This collection consist of correspondence, research files, memoranda, writings (published and unpublished), teaching material, reprints, clippings, and other papers, relating chiefly to Bronfenbrenner's research and associations in the field of economics.

The Personal series includes an unpublished autobiography, a family history, and records of Bronfenbrenner's own US loyalty hearings from 1954-1955.

Files in the Teaching series chiefly contain syllabi, course notes, and exams dating from Bronfenbrenner's time at Carnegie, Duke, and in Japan, while the Printed Material files mainly house reprints of many of his articles.

The Research series, divided into topical subseries, makes up the bulk of the collection, including Bronfenbrenner's research notes, articles, reprints, correspondence, lectures, and drafts of Bronfenbrenner's writings; the materials offer a rich source of unique research material on topics of interest to Bronfenbrenner such as income distribution theory, economic development, Marxian and radical economics (including New Left economics), labor economics, monetary economics, international economics, trade, Japanese economy and Japanese history. The Research series also contains a subseries of research folders linked to individual economists in whose work Bronfenbrenner had an interest, or with whom he corresponded, or both; names include Adelman, Baumol, Friedman, Leijonhufvud, Minsky, Samuelson, Spengler, Solow, and Viner, with two folders of material on Kei Shibata, who wrote on Marxian economics and economic equilibrium during the 1930s.

Biographical / historical:

Martin Bronfenbrenner (1914-1997) was a white American academic economics who was born in Pittsburgh, Pennsylvania and died in Durham, North Carolina, having just been made a Distinguished Fellow of the American Economics Association. He received his PhD in 1939 from the Universtiy of Chicago and after a brief stint at the US Treasury, enlisted in the US Navy. He served in Japan during and after the war, and had a role in the rebuilding of Japan's economy and its relations with the US. Taking from his experiences in Japan, Bronfenbrenner published a volume of fictional short stories entitled Tomioka Stories from the Japanese Occupation. From 1947 on, Bronfenbrenner worked exclusively as a university professor. He served on the faculty of the University of Wisconsin (1947-1957), Michigan State University (1957-1958), the University of Minnesota (1958-1962), Carnegie Mellon (1962-1971), and Duke University, where he held the Kenan Chair from 1971 until 1984. In 1984, he moved to Japan as a professor of international economics at the Aoyama Gakuin University in Tokyo, Japan, and in 1991 he returned to Duke University, where he taught until his death.
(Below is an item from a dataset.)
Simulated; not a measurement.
{"formula": "CuIrTe4", "space_group": "C2/m", "property": "relaxed structure and formation energy", "method": {"name": "r²SCAN+rVV10", "program": "dft"}, "notes": ["A learned potential took the relaxation's first steps, and DFT finished it. No distortion of lower symmetry was looked for, except any that an order of spins or orbitals brings, so the crystal may be unstable against one.", "The values with spin–orbit coupling rest on a further run, with no atom moved. All the others leave it out.", "The hull is built from a list of measured and predicted phases of these elements, in the same method. Most of those were relaxed by a learned potential and then loosely by DFT, which in a few left the potential's cell as it was.", "In our tests the cohesive energies of 22 transition metals missed by 0.4 eV per atom on average, and a compound carries its elements' errors in proportion.", "The states at the Fermi level are averaged over about 0.1 eV.", "A label such as Te1 counts that element's sites, in the structure's order.", "The formation energy is relative to fcc Cu, fcc Ir and trigonal Te.", "Our list of phases has no other structure of this formula, so none was compared."], "structure": {"cell": {"a": 12.417, "b": 3.988, "c": 6.997, "beta": 122.8}, "sites": [["Cu", "2a", 0, 0, 0], ["Ir", "2d", 0, 0.5, 0.5], ["Te", "4i", 0.1192, 0, 0.4343], ["Te", "4i", 0.3576, 0, 0.055]], "relaxed_in": "r²SCAN+rVV10", "before_relaxation": {"source": "a calculated one from the Alexandria database", "space_group": "C2/m", "cell": {"a": 12.589, "b": 4.026, "c": 7.11, "beta": 122.99}, "sites": [["Cu", "2a", 0, 0, 0], ["Ir", "2d", 0, 0.5, 0.5], ["Te", "4i", 0.1172, 0, 0.4325], ["Te", "4i", 0.3574, 0, 0.0573]]}}, "values": {"formation_energy_eV_per_atom": -0.17, "energy_above_hull_meV_per_atom": 42, "cohesive_energy_eV_per_atom": 3.79, "band_gap_eV": 0.0, "states_at_fermi_level_per_eV_per_atom": 0.38, "unenhanced_sommerfeld_coefficient_mJ_per_K2_per_mol_of_atoms": 0.89, "density_g_per_cm3": 8.74, "volume_Å3_per_atom": 24.27, "magnetic_order": "none", "formation_energy_with_spin_orbit_eV_per_atom": -0.161, "band_gap_with_spin_orbit_eV": 0.0, "states_at_fermi_level_with_spin_orbit_per_eV_per_atom": 0.41, "dimensions_of_bonding": 3, "is_polar": false, "nearest_neighbours_Å": {"Cu–Te": 2.56, "Ir–Te": 2.62}, "neighbours": {"Cu": "6 Te (2 at 2.56 and 4 at 2.83 Å) [CuTe₆ octahedron, uneven bonds, angles 81 to 99°]", "Ir": "6 Te (2 at 2.62 and 4 at 2.67 Å) [IrTe₆ octahedron, angles 83 to 97°]", "Te1": "1 Cu at 2.56 Å and 2 Ir at 2.67 Å", "Te2": "1 Ir at 2.62 Å, 2 Cu at 2.83 Å and 2 Te at 3.08 Å"}, "shortest_distances_of_other_pairs_Å": {"Cu–Cu": 3.99, "Ir–Ir": 3.99}, "lowest_mixture_of_other_formulas": [{"formula": "IrTe3", "space_group": "P2_1/c", "share_of_atoms": 0.667, "formation_energy_eV_per_atom": -0.284, "structure_is_by_analogy": true}, {"formula": "CuTe", "space_group": "Pmmn", "share_of_atoms": 0.333, "formation_energy_eV_per_atom": -0.069, "structure_is_from": "the Materials Project"}], "energy_above_that_mixture_meV_per_atom": 42}, "notes_on_the_results": {"notes": ["Through its 6 Te, Cu shares edges with 2 Cu and 4 Ir. Through its 6 Te, Ir shares edges with 4 Cu and 2 Ir.", "No lower state came from starting with parallel spins."], "on_the_method": {"known_error": "On compounds with a large volume per atom in our tests, it missed measured formation enthalpies by 0.06 eV per atom and volumes by 1.7% on average. Its competing phases and elements may have used any of our builds. Put on one zero, their energies agreed within 0.13 meV per atom in nine of ten, but about one magnetic run in fifty ended in another state."}}, "run_times": {"relaxation_and_ground_state": ["The learned potential PET-MAD, first guess at the structure, which DFT may not use (6 atoms): 9 s on 4 vCPUs (AMD EPYC).", "r²SCAN+rVV10 single point, 2 runs (6 atoms): 9 s (72 k-points, spin-polarised) and 11 s (225 k-points, light settings) on 4 vCPUs (AMD EPYC).", "r²SCAN+rVV10 single point, 3 runs (6 atoms): from 6 s (225 k-points, spin-polarised, light settings) to 9 s (640 k-points) on 16 vCPUs (AMD EPYC), summing to 23 s.", "r²SCAN+rVV10 relaxation (6 atoms, 288 k-points, 7 steps): 12 s on 16 vCPUs (AMD EPYC).", "r²SCAN+rVV10 single point with band energies (6 atoms, 300 k-points, bands at 432 k-points): 13 s on 16 vCPUs (AMD EPYC).", "r²SCAN+rVV10 single point with density of states (6 atoms, 135 k-points, 1,080-point k-mesh for the density of states): 11 s on 16 vCPUs (AMD EPYC).", "r²SCAN+rVV10+SOC single point with density of states (6 atoms, 135 k-points, 1,080-point k-mesh for the density of states): 29 s on 16 vCPUs (AMD EPYC).", "Together these used 25 vCPU-minutes."]}}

Throughout this period Bronfenbrenner's interests were very wide-ranging and included income distribution theory, labor economics, Marxian and radical economics, development, Japanese economics and history, comparative economic systems, monetary theory and the history of economics. Bronfenbrenner served as vice president of the American Economic Association (1976-1977), president of the Southern Economic Association (1979-1980), and president of the History of Economics Society (1982-1983).

Acquisition information:
The Martin Bronfenbrenner papers were received by the David M. Rubenstein Rare Book and Manuscript Library as gifts in 1984, 1993, and 1997.
Processing information:

Processed by Danilo Da Silva and Chris Payne, June 2010.

Encoded by Paula Jeannet, Chris Payne, and Danilo Da Silva, June 2010.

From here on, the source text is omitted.